In Puerto Rico, people prepare a large pork roast called pernil as well as arroz con gandules (rice cooked with pigeon peas) and tembleque (a coconut-flavored pudding), coquito (Puerto Rican coconut-flavored eggnog), among other dishes. They also prepare pasteles, banana leaf-wrapped packets of plantain-based masa stuffed with seasoned meat and then boiled or steamed. 

In the Dominican Republic celebrants serve pernil, arroz con gandules, their own pasteles de hoja as well as ensalada rusa (Russian potato salad).

In Mexico, it is very common for many families to prepare a range of dishes including enchiladas, tamales, empanadas, posole (traditional red, green, or white hominy stew), buñuelos (a sweet fried dough), and ponche Navideño, a sweet, warm, Mexican Christmas punch

In the Philippines, many people celebrate Nochebuena with meals like ham and/or lechón, spaghetti, bibingka and puto bumbong (steamed and baked rice cakes), fruit salads, and queso de bola (what’s known in North America as Gouda cheese).

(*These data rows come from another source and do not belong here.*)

Calculated properties

According to PET-OMat-S (machine-learned potential), Hf2Fe2Ir2InGa (P-4m2) has a volume of 15.6 Å³ per atom. According to MACE-MPA-0 (machine-learned potential), tetragonal ZrAu4 (I4/m) (biaxial ε∥ = +1%, (001) plane) has a volume of 18.5 Å³ per atom. According to HSE06 hybrid DFT, orthorhombic K2TeI2Br2 (Fmmm) has a volume of 41.1 Å³ per atom. At the r2SCAN meta-GGA level, orthorhombic Y8P4TeSe3 (Imm2) shows a volume of 24.2 Å³ per atom.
tetragonal SrAl12 (I4/mmm)
functional: DFT-r2SCAN
CIE L*: 94
CIELAB red-green coordinate a*: 0.00
CIE b*: -1
C* value in CIELAB color space: 1

LaNiZnGa2 (Imm2)
functional: DFT-r2SCAN
CIE L*: 76
CIELAB red-green coordinate a*: 3
CIE b*: -1
C* value in CIELAB color space: 3

orthorhombic Nb2VRh (Ama2)
functional: DFT-r2SCAN
CIE L*: 86
CIELAB red-green coordinate a*: -2
CIE b*: 4
C* value in CIELAB color space: 5

hexagonal MgRh6Bi4 (P-6m2)
functional: DFT-r2SCAN
CIE L*: 77
CIELAB red-green coordinate a*: 0.00
CIE b*: 1
C* value in CIELAB color space: 1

DFT results

1. HfVO4 (space group P-42_1m, No. 113), lattice fixed to that of HfNbO4: mBEEF (remark: doubtful: the cell isn't fully relaxed) calculated E_gap 0.0 eV
2. Tl2NbO3F (space group I4mm, No. 107): hybrid DFT (HSE06) calculated E_gap 3.1 eV
3. hexagonal WSi2 (space group P6222), -0.8% uniaxial strain along [1-100]: DFT-PBEsol calculated E_gap 0.0 eV [experiment: WSi2 (hexagonal, P6222): band gap 0.4 eV (film, thermal gap from intrinsic region above 800 K, metastable phase, sheet resistivity vs temperature)]
4. PtV2Se6 (space group C2/m, No. 12), spin polarisation off: HSE06+D3(BJ) calculated E_gap 0.0 eV
5. VSnO2 (space group R-3m): PBEsol+DMFT calculated E_gap 0.0 eV
6. zircon LuVO4, +3% (001) biaxial strain, out-of-plane dimension fixed: LAK calculated E_gap 3.5 eV [experiment: unstrained LuVO4 (I41/amd): band gap 3.8 eV (single crystal)]
7. AgCu2PTe4 (space group P1, No. 1): DFT (r2SCAN) calculated E_gap 0.0 eV
8. MgBe2Zn2S5 (space group R3m, No. 160), R3m configuration, 30% heteroatomic pairs: hybrid DFT (HSE06) calculated E_gap 3.9 eV
9. TiNi4Sn3 (space group I4/mmm, No. 139): BEEF-vdW calculated E_gap 0.0 eV
10. ordered GeS0.4Se1.6 (space group C2/m, No. 12), lattice fixed to that of Sn5S2Se8: hybrid DFT (HSE06) calculated E_gap 0.6 eV
11. kesterite MgCu2SnSe4: hybrid DFT (HSE06) calculated E_gap 1.0 eV
12. Hf4SnS4Se6 (space group P3m1, No. 156), ε_[1-100] = +3%, uniaxial: LC-ωPBE calculated E_gap 5.4 eV
13. Ta2NbMo3 (space group I4/mmm, No. 139), I4/mmm configuration, 67% heteroatomic pairs: DFT (LDA) calculated E_gap 0.0 eV
14. HfPdCu (space group I4mm), -1% biaxial strain in the (110) plane: WC calculated E_gap 0.0 eV
15. Sr2IrPtGa4 (space group Amm2, No. 38), +1.5% (001) biaxial strain: DFT-PBEsol calculated E_gap 0.0 eV
16. Al5InP2As4 (space group P3m1, No. 156), ε = +2% along [1-100], all other strain components zero: vdW-DF-C09 calculated E_gap 0.8 eV
17. Ba2IrO4 (space group I4/mmm, No. 139), -2% (001) biaxial strain: MN15-L calculated E_gap 0.0 eV [experiment: Ba2IrO4 (I4/mmm): band gap 0.11 eV (film, 295 K, optical absorption edge)]
18. Hf2VS4Te2 (space group P3m1): r2SCAN+D3(BJ) calculated E_gap 0.0 eV
19. Mg3Cd4Se7 (space group R3m, No. 160), lattice fixed to that of Mg3Zn4Se7: hybrid DFT (HSE06) calculated E_gap 2.1 eV
20. Ti3Ru2Al (space group P4/mmm), on the lattice of Ti3Cu2Al: vdW-DF-cx calculated E_gap 0.0 eV
21. C10H10Br4N2Pt (space group C2/m, No. 12): HISS calculated E_gap 2.3 eV
22. CrPd8 (space group I4/mmm, No. 139), AFM, alternating (101) planes: DFT (r2SCAN) calculated E_gap 0.0 eV
23. VHg (space group Pm-3m, No. 221): DFT (r2SCAN) (remark: not the ground state) calculated E_gap 0.0 eV
24. Li4Nb4SO7 (space group Cm, No. 8), +1.5% (001) biaxial strain: hybrid DFT (HSE06) calculated E_gap 2.1 eV
25. LaY5Sc2O12 (space group P1, No. 1): HLE16 (remark: doubtful) calculated E_gap 2.8 eV
26. CsRbMg2SbP (space group P-3m1): hybrid DFT (HSE06) calculated E_gap 1.2 eV
27. Rb2UO4 (space group I4/mmm, No. 139): HISS+SOC calculated E_gap 4.0 eV
28. Cd4Hf3SnO12 (space group P-1), +3% uniaxial strain along [001]: DFT (r2SCAN) calculated E_gap 2.7 eV
29. In2Zn2O5 (space group P-3m1), on the lattice of Sc2Zn2O5: hybrid DFT (HSE06) calculated E_gap 2.5 eV [experiment: In2Zn2O5 (phase not stated): band gap 2.9 eV (3.6e+20 carriers per cm³)]
30. CdGeTeO6 (space group P-31c, No. 163): DFT (r2SCAN) calculated E_gap 2.7 eV
31. YVIr2Sb2 (space group Pmn2_1, No. 31): DFT-PBEsol calculated E_gap 0.3 eV
32. CoNiCu3 (space group Imm2, No. 44): r2SCAN+rVV10 calculated E_gap 0.0 eV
With DFT-PBEsol, we obtain for Ni2RuCuAl2 (P-4m2) (at 5 GPa) a lattice parameter a of 4.063 Å, a lattice parameter c of 5.187 Å, a ρ$_{calc}$ of 6.514 g cm⁻³, an average nearest-neighbour interatomic distance of 2.366 Å, a shortest Ni–X distance (X in the first shell) of 2.378 Å and a longest center-to-vertex distance in the Ni coordination polyhedron of 2.878 Å. Calculations on monoclinic Ge$_{3}$SiO$_{8}$ (P2/m) with GW (G0W0@PBE) yield a theoretical minimum direct band gap of 4.629 eV. When TiCaO3 (Pnma) is measured, the formation enthalpy is -1661 kJ/mol, or -3.442 eV/atom (298 K, Kubaschewski's thermochemical tables). Calculations on tetragonal TiCaO$_{3}$ (P4mm) with DFT-PBEsol yield a ΔE$_{f}$ of -3.20 eV/atom. With DFT (r2SCAN), we obtain for Ge8S3Se2Te3 (C2/m) a lattice parameter a of 26.83 Å, a lattice parameter b of 4.018 Å, a lattice parameter c of 7.066 Å, a ρ$_{calc}$ of 5.340 g cm⁻³, an average nearest-neighbour interatomic distance of 2.635 Å and a ∠(a, c) of the conventional cell of 95.96 deg.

And finally, in Spain many people attend La Misa del Gallo mass. In terms of food, Nochebuena dishes vary depending on the region. In Galicia, located in the northwestern part of the country on the Atlantic coast, seafood is very common. Elsewhere in Spain you might have roast lamb and sweets like polvorones (Spanish-style Christmas cookies) and turrón (a nougat made with toasted nuts).

These are just a few examples of the many different ways Nochebuena is celebrated around the world.